By Dhara Ranasinghe
LONDON (Reuters) – Borrowing costs in the euro area fell on Friday as weak data from the euro zone and China fanned worries about global growth, a day after the ECB said downside economic risks were becoming more prominent.
The “flash” euro zone purchasing managers’ index of business activity in the bloc, slumped to 51.3 in December, its weakest since November 2014. That was down from a final November reading of 52.7, well below even the most pessimistic forecast in a Reuters poll.
The weak figures come a day after the European Central Bank decided to end its massive asset-buying scheme but kept policy broadly unchanged, promising protracted stimulus for an economy struggling with an unexpected slowdown and political turmoil.
“The growth concerns are back – the French PMIs were effected by the demonstrations but all across the euro zone the PMIs were weaker than expected,” said Alexander Aldinger, rates strategist at Bayerische Landesbank.
“The market’s reading is that the ECB will not be able to hike rates next year if the outlook deteriorates further – especially with China/U.S. trade tensions and Brexit worries in the background.”
Germany’s 10-year Bund yield fell 3.5 basis points to 0.25 percent <DE10YT=RR> – keeping recent six-month lows in sight. Other 10-year bond yields in the bloc were down a similar amount <FR10YT=RR> <BE10YT=RR>.
Investors are increasingly sceptical about the potential for an ECB rate hike in 2019, money market futures suggested.
The difference between the overnight bank-to-bank interest rate for the euro zone (Eonia) and forward Eonia rates dated for the ECB’s December 2019 meeting was at 6 basis points, down from around 7.5 bps on Thursday. <ECBWATCH>
That indicates investors price in roughly a 60 percent chance of a 10 basis point rise in the ECB’s deposit rate – the minimum it is likely to increase – for next year. The deposit rate is currently at minus 0.4 percent.

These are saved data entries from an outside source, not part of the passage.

Computed values

| Formula | Functional | Remark | Mass density ρm [g/cm3] | Young's modulus [GPa] | Mean coordination of the cations | avg. bond length [Å] | E_form [eV per atom] |
|---|---|---|---|---|---|---|---|
| a-HfO2–Al2O3 (78 mol% HfO2, 22 mol% Al2O3) | r2SCAN+rVV10 | a learned potential made the glass | 7.642 | 147.566 | 5.689 | 2.023 | -3.551 |
| a-Ta2O5–Nb2O5–TeO2 (61.7 mol% Ta2O5, 5 mol% Nb2O5, 33.3 mol% TeO2) | r2SCAN+rVV10 | a learned potential made the glass | 6.990 | 83.685 | 5.344 | 1.956 | -2.673 |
First-principles data

## AlGa$_4$InN$_6$ [No. 156]
mBEEF results
computed E$_g$ (direct): 1.453 eV

## Ba2OBrI [C2/m, no. 12], same cell size and shape as Sr2OBrI
HSE06 results
computed E$_g$ (direct): 4.340 eV

## ThCdAg$_2$Te$_4$ [No. 10]
HSE06 results
computed E$_g$ (direct): 1.325 eV

## RbO$_2$Cl [No. 63], +1% isotropic strain within the (001) plane
PBEsol results
computed E$_g$ (direct): 2.843 eV

## CsKCd2As2 [P4mm], on the lattice of RbKCd2As2
PBEsol results
computed E$_g$ (direct): 0.400 eV

## MoW$_3$Se$_4$Te$_4$ [No. 25]
HSE06 results
computed E$_g$ (direct): 1.352 eV

## Na$_2$TeO$_4$ [No. 139]
LDA results
computed E$_g$ (direct): 2.014 eV

## HfNa$_2$Rb$_2$Te$_4$ [No. 21]
evGW0@r2SCAN results
computed E$_g$ (direct): 3.827 eV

DFT results

According to CCSD(T)//PBE0-D3(BJ), the gas-phase reaction Zn(SiH3)2 → Zn(SiH3) + SiH3 has a bond-breaking enthalpy at 298 K of 283.3 kJ/mol.
At the r²SCAN-D4//PBE0-D3(BJ) level, the gas-phase reaction Cu(EtCp) → Cu + EtCp (remark: not checked against measurements) shows a bond-breaking enthalpy at 298 K of 205.3 kJ/mol.
At the CCSD(T)//PBE0-D3(BJ) level, the gas-phase reaction TaCl(NMe2)4 → TaCl(NMe2)3 + NMe2 (remark: not checked against measurements) shows a bond-breaking enthalpy at 298 K of 307.0 kJ/mol.
According to PBE0-D3(BJ), the gas-phase reaction YCl2(OiPr) → YCl2 + OiPr (remark: not checked against measurements) has a bond-breaking enthalpy at 298 K of 478.2 kJ/mol and a ΔrS(298 K, 1 bar) of 158 J/(mol K).
At the PBE0-D3(BJ) level, the gas-phase reaction GeH3(NEt2) → GeH2(NEt2) + H shows a bond-breaking enthalpy at 298 K of 314.5 kJ/mol and a ΔrS(298 K, 1 bar) of 117 J/(mol K).
According to ωB97M-V//PBE0-D3(BJ), the gas-phase reaction Fe(CO)4(NCMe) → Fe(CO)4 + MeCN (NCMe: acetonitrile) (remark: this method missed its lab check; unsure, as CCSD(T) disagrees; a ground state's spin is unsure) has a bond-breaking enthalpy at 298 K of 83.3 kJ/mol, a ΔG (298 K, 1 bar) of 32 kJ/mol, a ΔG (500 K, 1 bar) of -5 kJ/mol and a ΔG (700 K, 1 bar) of -42 kJ/mol.
According to r²SCAN-D4//PBE0-D3(BJ), the gas-phase reaction AlF(OH)2 → Al(OH)2 + F (remark: not checked against measurements) has a bond-breaking enthalpy at 298 K of 638.6 kJ/mol.
According to CCSD(T)//PBE0-D3(BJ), the gas-phase reaction As(OH)2 → As(OH) + OH (remark: not checked against measurements) has a bond-breaking enthalpy at 298 K of 339.7 kJ/mol.
According to r²SCAN-D4//PBE0-D3(BJ), the gas-phase reaction Hf(SiH3)(OMe)3 → Hf(SiH3)(OMe)2 + OMe (remark: not checked against measurements) has a bond-breaking enthalpy at 298 K of 497.8 kJ/mol.
At the r²SCAN-D4//PBE0-D3(BJ) level, the gas-phase reaction P(NHMe)3 → P(NHMe)2 + NHMe (remark: not checked against measurements) shows a bond-breaking enthalpy at 298 K of 291.8 kJ/mol.
At the ωB97M(2)//PBE0-D3(BJ) level, the gas-phase reaction Zr(NMe2)4(NH2Me) → Zr(NMe2)4 + MeNH2 (remark: not checked against measurements) shows a bond-breaking enthalpy at 298 K of 54.6 kJ/mol.
At the ωB97M-V//PBE0-D3(BJ) level, the gas-phase reaction IrBr → Ir + Br (remark: not checked against measurements; spin-orbit coupling is treated only roughly) shows a bond-breaking enthalpy at 298 K of 287.1 kJ/mol, a ΔG (298 K, 1 bar) of 257 kJ/mol, a ΔG (500 K, 1 bar) of 236 kJ/mol and a ΔG (700 K, 1 bar) of 215 kJ/mol.
At the ωB97M(2)//PBE0-D3(BJ) level, the gas-phase reaction PCl2(OMe) → PCl2 + OMe (remark: not checked against measurements) shows a bond-breaking enthalpy at 298 K of 370.0 kJ/mol.
At the CCSD(T)//PBE0-D3(BJ) level, the gas-phase reaction WF5(NH2) → WF5 + NH2 (remark: not checked against measurements) shows a bond-breaking enthalpy at 298 K of 333.9 kJ/mol.
According to r²SCAN-D4//PBE0-D3(BJ), the gas-phase reaction GaHBr2 → GaBr2 + H (remark: not checked against measurements) has a bond-breaking enthalpy at 298 K of 303.8 kJ/mol.
According to r²SCAN-D4//PBE0-D3(BJ), the gas-phase reaction NiCp2 → NiCp + Cp (remark: not checked against measurements) has a bond-breaking enthalpy at 298 K of 372.4 kJ/mol.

Growth in Germany, Europe’s biggest economy, will slow in the coming years, the Bundesbank said on Friday, cutting its forecasts.
China’s November retail sales grew at the weakest pace since 2003 and industrial output rose by the least in nearly three years as domestic demand softened further, underlining rising risks from world trade tensions.
The China data, together with renewed concern about Brexit, weighed on world stock markets, lifting appetite for fixed income.
“The overnight news in China and taking a look at stocks, sheds light on the move in bonds,” said Martin van Vliet, senior rates strategist at ING. “As far as the ECB is concerned, it was clear there was a dovish bias to the press conference.”
In Italy, where the bond market has received a strong boost this week from a decision by Rome to cut its 2019 budget deficit forecast, easing tensions with the European Union, yields were also lower.
The Italian/German 10-year bond yield gap has tightened 16 bps this week, set for the biggest weekly tightening in six weeks.